Near-Optimal Parameter Tuning of Level-1 QAOA for Ising Models
V Vijendran, Dax Enshan Koh, Eunok Bae, Hyukjoon Kwon, Ping Koy Lam, Syed M Assad
TL;DR
This paper addresses the practical challenge of tuning QAOA$_1$ for QUBO problems cast as Ising models on NISQ devices. By leveraging a Fourier-series perspective, it shows the cost landscape along $\gamma$ is highly oscillatory and derives a univariate reduction where $\beta^*$ is computed analytically, together with a polynomial-time sampling bound for reliable landscape reconstruction. It then proves that for large regular graphs the globally optimal $\gamma^*$ concentrates near zero and coincides with the first local optimum, enabling efficient gradient-descent-based optimisation. The approach is validated through Recursive QAOA (RQAOA) benchmarks on dense, weighted instances, where near-optimal QAOA$_1$ parameter tuning consistently outperforms SDP and coarsely optimised baselines, and a robust Iter-QAOA variant further strengthens performance in Ising models with fields.
Abstract
The Quantum Approximate Optimisation Algorithm (QAOA) is a hybrid quantum-classical algorithm for solving combinatorial optimisation problems. QAOA encodes solutions into the ground state of a Hamiltonian, approximated by a $p$-level parameterised quantum circuit composed of problem and mixer Hamiltonians, with parameters optimised classically. While deeper QAOA circuits can offer greater accuracy, practical applications are constrained by complex parameter optimisation and physical limitations such as gate noise, restricted qubit connectivity, and state-preparation-and-measurement errors, limiting implementations to shallow depths. This work focuses on QAOA$_1$ (QAOA at $p=1$) for QUBO problems, represented as Ising models. Despite QAOA$_1$ having only two parameters, $(γ, β)$, we show that their optimisation is challenging due to a highly oscillatory landscape, with oscillation rates increasing with the problem size, density, and weight. This behaviour necessitates high-resolution grid searches to avoid distortion of cost landscapes that may result in inaccurate minima. We propose an efficient optimisation strategy that reduces the two-dimensional $(γ, β)$ search to a one-dimensional search over $γ$, with $β^*$ computed analytically.

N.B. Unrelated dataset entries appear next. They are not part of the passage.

O 10.974 4.108 25.74
Hf 9.836 8.107 25.671
O 3.689 0.027 25.771
O 8.168 7.019 25.918
O 0.795 0.905 26.063
Hf 5.571 10.17 26.077
O 7.307 0.35 26.303
Zn 5.909 4.389 26.294
O 5.123 2.582 26.374
Hf 1.083 5.646 26.413

A periodic cell (Ga11HHf40In11O157Zn44, charge -1), relaxed in r2SCAN:
264
Lattice="11 0 0 0 11 0 0 0 26.5684" pbc="T T T"
O 4.384 8.596 0.105
O 10.933 7.098 0.556
O 2.947 6.439 0.65
In 1.454 2.517 0.864
O 6.746 8.962 0.939
O 9.696 9.478 0.883
Zn 7.323 7.106 1.139
Zn 0.105 10.796 1.073
O 1.883 9.981 1.233
O 6.16 5.546 1.303
Zn 2.868 8.361 1.448
Zn 5.879 1.791 1.466
O 1.257 4.477 1.475
O 5.162 10.974 1.512
In 7.975 10.493 1.626
O 10.829 1.569 2.02
Zn 4.416 5.986 1.988
Zn 3.303 0.05 2.113
Zn 10.146 7.907 2.198
O 7.77 1.444 2.304
O 2.605 1.837 2.473
O 5.347 3.268 2.55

We establish the maximum permissible sampling period required to accurately map the $γ$ landscape and provide an algorithm to estimate the optimal parameters in polynomial time. Furthermore, we rigorously prove that for regular graphs on average, the globally optimal $γ^* \in \mathbb{R}^+$ values are concentrated very close to zero and coincide with the first local optimum, enabling gradient descent to replace exhaustive line searches. This approach is validated using Recursive QAOA (RQAOA), where it consistently outperforms both coarsely optimised RQAOA and semidefinite programs across all tested QUBO instances.